Continuing Revelation—Scripture as Discernment Touchstone
July 16, 2022 § Leave a comment
In theory, the Bible is an obvious choice for a discernment touchstone. It’s held up for thousands of years as a vehicle for revelation. (And as a weapon by those who wield religious authority against their dissenters.)
But in practice, the Bible’s useful but not decisive, especially in areas that it does not directly address. And even then, problems always arise.
Continuing illumination. The conservative evangelical Quaker understanding of “continuing revelation” prefers to call it continuing illumination. They insist that innovations that cannot claim scriptural authority are illegitimate—heresy or sacrilege, in the language of Paul Anderson. Legitimate new testimonies rest on new illuminations of scripture. Think of Margaret Fell’s defense of women speaking in meeting in “Women’s Speaking Justified”, countering the clear prohibition of women speaking in First Corinthians. Along similar lines, several pamphlets and books have been published countering the apparent prohibition of same sex sex in the Bible.
Weaponizing the Bible. The problem with scripture as a touchstone is that it forces proponents and opponents to weaponize the Bible, and often, to pick and choose, and sometimes to torture its testimony, thus further undermining its authority. For liberal proponents of a new testimony, it just demonstrates how useless, or at least compromised, scripture is as a test. For conservative opponents, it takes the Holy out of the Bible by wielding it as a weapon.
Picking and choosing. The reality is that everyone picks and chooses the passages that serve their interests and ignores the rest, Quakers included. We don’t practice the outward forms of the sacraments that Jesus explicitly commands, for instance. And almost nobody washes feet. So then it comes down to who gets to pick and choose; it comes down to power dynamics in the community. To stick with the signature example of same sex marriage, yearly meetings that oppose the practice have exerted their authority, and monthly meetings that embrace the practice and/or resent the exercise of ecclesiastical power leave.
Interpretation. After choosing your passages (and ignoring the rest), you then have to interpret the passages you’ve chosen, and the Bible is notoriously open to variant interpretations. To keep with our test case, whole books and pamphlets have been written to counter the interpretations of scripture that seem, at least on the surface, to condemn same sex sex. So, once again, it comes down to ecclesiastical authority, not scriptural authority. Meetings that exercise ecclesiastical authority against heresy or sacrilege under the aegis of scriptural authority are placing their ecclesiastical authority first, before the Bible—in other words, their interpretation—no matter what they say, given the reality of exegetical ambiguity and multivalence.

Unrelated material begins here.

W 0.34 2.77 0.57; N 0.25 1.53 -2.52; W -0.13 -1.71 2.44; W 0.02 -2.99 -0.23; W -2.00 1.49 1.72; N -2.65 0.16 -2.32"}, "moving_most_across_the_top": "the guest", "at_the_end": {"neighbours": {"N": {"count": 3, "shortest_Å": 2.14, "mean_Å": 2.2}, "W": {"count": 11, "shortest_Å": 2.68, "mean_Å": 3.04}}, "charge_e": 0.78, "volume_Å³": 6.4, "moment_μB": 0.0}, "jump_Å": 3.53, "neighbours_left_behind": 12, "other_atoms_that_moved_over_1_Å": ["W 1.5", "W 1.0"], "band": [[0.0, 0.0], [0.1, 0.31], [0.7, 0.88], [1.4, 1.32], [2.1, 1.62], [2.6, 1.7], [3.0, 1.29], [3.3, 0.63], [3.4, 0.18], [3.5, -0.05]], "other_bands'_tops_eV": ["1.71", "1.74", "1.67 (unfinished)", "2.32 (unfinished)"], "moved_with_spin": false, "rise_in_the_cell's_pressure_from_start_to_top_GPa": 0.54}}, {"cell": 3, "solution_energy_eV": {"r²SCAN": 1.12, "PBEsol": 1.11, "RPBE": 1.45}, "barrier_eV": {"r²SCAN": 0.81, "PBEsol": 0.92, "RPBE": 0.78}, "top_over_the_element_eV": {"r²SCAN": 1.93, "PBEsol": 2.03, "RPBE": 2.23}, "end_over_start_eV": {"r²SCAN": 0.53, "PBEsol": 0.76, "RPBE": 0.27}, "log10_of_the_hop's_rate_per_s": {"100 °C": {"r²SCAN": 1.9, "PBEsol": 0.5, "RPBE": 2.4, "spread": 1.9}, "400 °C": {"r²SCAN": 7.1, "PBEsol": 6.3, "RPBE": 7.3, "spread": 1.0}}, "in_r²SCAN": {"start's_distance_from_the_void_Å": 0.4, "at_the_start": {"neighbours": {"N": {"count": 6, "shortest_Å": 2.18, "mean_Å": 2.4}, "W": {"count": 10, "shortest_Å": 2.54, "mean_Å": 3.1}}, "charge_e": 0.81, "volume_Å³": 6.3, "moment_μB": 0.0, "atoms_near": "N -1.86 -0.36 1.06; N 2.08 -0.24 0.62; N -1.70 0.43 -1.37; N 0.43 2.16 -0.97; W -0.60 -1.17 -2.18; W 1.95 1.68 0.06; N 0.75 -2.28 -1.11; W -0.83 0.39 2.58; N 1.06 -0.15 -2.57; N 0.53 -1.20 2.52; W 1.76 -2.28 1.03; W -2.90 -1.09 -0.53; W -2.88 1.35 0.60; W -0.89 -3.11 -0.26; N -1.35 2.26 1.95; W 2.10 0.22 2.60; W -1.18 2.53 -1.93"}, "host_atoms_displaced_over_1_Å_at_the_start": {}, "rise_in_the_cell's_pressure_on_insertion_GPa": 1.55, "estimated_change_at_a_relaxed_volume_eV": {"solution_energy": -0.04, "barrier": -0.02}, "at_the_top": {"neighbours": {"N": {"count": 6, "shortest_Å": 2.08, "mean_Å": 2.35}, "W": {"count": 9, "shortest_Å": 2.51, "mean_Å": 3.06}}, "charge_e": 0.81, "volume_Å³": 6.2, "moment_μB": 0.0, "atoms_near": "N -0.95 -0.68 -1.72; N 1.11 1.15 -1.37; N -1.59 -1.03 0.98; N -0.56 1.42 1.86; W -0.24 -0.62 2.41; N -1.84 1.76 -0.71; W 2.58 0.62 -0.23; N 2.37 -1.31 0.27; W -0.57 1.56 -2.24; W 1.34 1.88 1.99; W -2.24 -2.07 -0.63; W 0.12 -2.23 -2.21; W -3.23 0.37 -0.11; N 1.11 -2.19 2.33; W -1.15 3.25 0.46; N 1.75 -1.21 -2.83; W 2.67 -0.80 2.24"}, "moving_most_across_the_top": "the guest", "at_the_end": {"neighbours": {"N": {"count": 7, "shortest_Å": 2.31, "mean_Å": 2.45}, "W": {"count": 7, "shortest_Å": 2.75, "mean_Å": 2.97}}, "charge_e": 0.83, "volume_Å³": 6.7, "moment_μB": 0.0}, "jump_Å": 2.25, "neighbours_left_behind": 7, "other_atoms_that_moved_over_1_Å": ["W 1.3", "N 1.2"], "band": [[0.0, 0.0], [0.1, 0.27], [0.1, 0.62], [0.5, 0.63], [1.2, 0.89], [1.8, 0.81], [1.8, 0.79], [1.9, 0.58], [2.2, 0.87], [2.2, 0.48], [2.2, 0.55]], "band's_warnings": ["neb_end_point"], "other_bands'_tops_eV": ["2.00 (unfinished)"], "moved_with_spin": false, "rise_in_the_cell's_pressure_from_start_to_top_GPa": 0.38}}, {"cell": 3, "solution_energy_eV": {"r²SCAN": 1.92, "PBEsol": 2.1, "RPBE": 2.42}, "barrier_eV": {"r²SCAN": 0.63, "PBEsol": 0.68, "RPBE": 0.61}, "top_over_the_element_eV": {"r²SCAN": 2.55, "PBEsol": 2.78, "RPBE": 3.03}, "end_over_start_eV": {"r²SCAN": 0.55, "PBEsol": 0.6, "RPBE": 0.5}, "log10_of_the_hop's_rate_per_s": {"100 °C": {"r²SCAN": 4.3, "PBEsol": 3.7, "RPBE": 4.7, "spread": 1.0}, "400 °C": {"r²SCAN": 8.4, "PBEsol": 8.1, "RPBE": 8.6, "spread": 0.5}}, "in_r²SCAN": {"start's_distance_from_the_void_Å": 2.6, "at_the_start": {"neighbours": {"N": {"count": 6, "shortest_Å": 2.1, "mean_Å": 2.35}, "W": {"count": 10, "shortest_Å": 2.66, "mean_Å": 3.07}}, "charge_e": 0.81, "volume_Å³": 6.3, "moment_μB": 0.0, "atoms_near": "N 1.07 0.88 1.58; N 1.01 -1.80 -0.96; N -1.97 -1.09 -0.39; N 1.87 1.07 -0.89; N -0.28 -1.45 1.94; W -2.11 -0.32 1.60; N -0.64 2.61 -0.02; W -0.66 -1.68 -2.05; W 0.25 2.00 -1.91; W 1.44 2.54 0.58; W 1.92 -0.44 -2.28; W 1.78 -0.91 2.31; W -0.05 1.50 2.97; W 3.32 0.28 0.35; N -3.01 1.40 0.56; W -1.73 -2.86 0.64; W 2.61 -2.24 -0.15"}, "host_atoms_displaced_over_1_Å_at_the_start": {"N": 2, "W": 2}, "rise_in_the_cell's_pressure_on_insertion_GPa": 1.11, "estimated_change_at_a_relaxed_volume_eV": {"solution_energy": -0.02, "barrier": -0.02}, "at_the_top": {"neighbours": {"N": {"count": 4, "shortest_Å": 2.09, "mean_Å": 2.29}, "W": {"count": 9, "shortest_Å": 2.5, "mean_Å": 3.12}}, "charge_e": 0.8, "volume_Å³": 6.7, "moment_μB": 0.0, "atoms_near": "N -0.80 -1.89 0.41; N 0.55 2.07 0.70; N -1.72 0.74 1.31; W 1.64 1.43 -1.22; N -0.30 1.62 -1.94; W -0.80 -1.02 2.38; W 0.59 -2.43 -1.27; W -1.41 2.45 -0.14; N 1.94 0.07 2.09; W -2.21 -1.91 -1.11; N 3.15 0.41 -0.19; N 2.23 -2.46 -0.16; W -0.78 2.10 2.56; W 2.59 1.82 1.28"}, "moving_most_across_the_top": "the guest", "at_the_end": {"neighbours": {"N": {"count": 5, "shortest_Å": 2.13, "mean_Å": 2.4}, "W": {"count": 8, "shortest_Å": 2.64, "mean_Å": 2.99}}, "charge_e": 0.79, "volume_Å³": 6.5, "moment_μB": 0.0}, "jump_Å": 2.39, "neighbours_left_behind": 11, "other_atoms_that_moved_over_1_Å": [], "band": [[0.0, 0.0], [0.3, 0.08], [0.7, 0.32], [1.2, 0.56], [1.6, 0.64], [2.1, 0.57], [2.4, 0.54]], "other_bands'_tops_eV": ["0.64", "1.45 (unfinished)", "3.78 (unfinished)"], "moved_with_spin": false, "rise_in_the_cell's_pressure_from_start_to_top_GPa": 0.44}}], "run_times": ["a search for paths on the learned potential PET-MAD-S 1.6 (109 atoms): 4,500 s on 16 vCPUs (AMD EPYC).", "r²SCAN relaxations and elastic bands in our DFT code, for a guest in a void, 18 runs (109 atoms): 23 to 125 s each on one H200.", "searches for saddles and their ends with a learned potential, and not DFT, 8 runs (109 atoms): 26 to 99 s each on one shared H100.", "searches for lower electronic states, and single points in r²SCAN, PBEsol and RPBE, in our DFT code, 9 runs (108 to 109 atoms): 32 to 98 s each on one H200.", "a search for paths on the learned potential PET-MAD-S 1.6, 4 runs (109 atoms): 1,259 to 2,437 s each on 4 vCPUs (AMD EPYC).", "r²SCAN relaxation of an element's crystal in our DFT code (1 atoms): 8 s on 8 vCPUs (AMD EPYC).", "PBEsol relaxation of an element's crystal in our DFT code (1 atoms): 6 s on 8 vCPUs (AMD EPYC).", "RPBE relaxation of an element's crystal in our DFT code (1 atoms): 7 s on 8 vCPUs (AMD EPYC)."]}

The book is not holy. Meanwhile, for Quakers, the Holy Bible isn’t “holy”, no matter that the word debossed on the front cover says. God is holy; the book is not. God is the ultimate authority; the book is not.
The spirit in which it was given forth. Accordingly, we claim to try to read the Bible in the spirit in which it was given forth, which spirit early Friends understood to be the Holy Spirit, which inspired the book’s authors. I embrace this approach myself; as a spiritual exercise, seeking the spirit of inspiration behind the text is a truly powerful tool for personal and corporate spiritual openings. And I include the spirit of the times—the zeitgeist—in this exercise: what did the passage mean to those who wrote it and those who read or heard it first, in their cultural context, to the degree that we can understand that? But now we’re discerning spirits rather than interpreting texts, and that means we must turn to the community for confirmation. We’re back to where we started, in the field of ecclesiastical process and authority.
The Bible is an unreliable touchstone for discerning new leadings, though it is not, therefore, useless. You have to start somewhere with the conversation, and scriptural testimony is as good a place to start as any, in my opinion.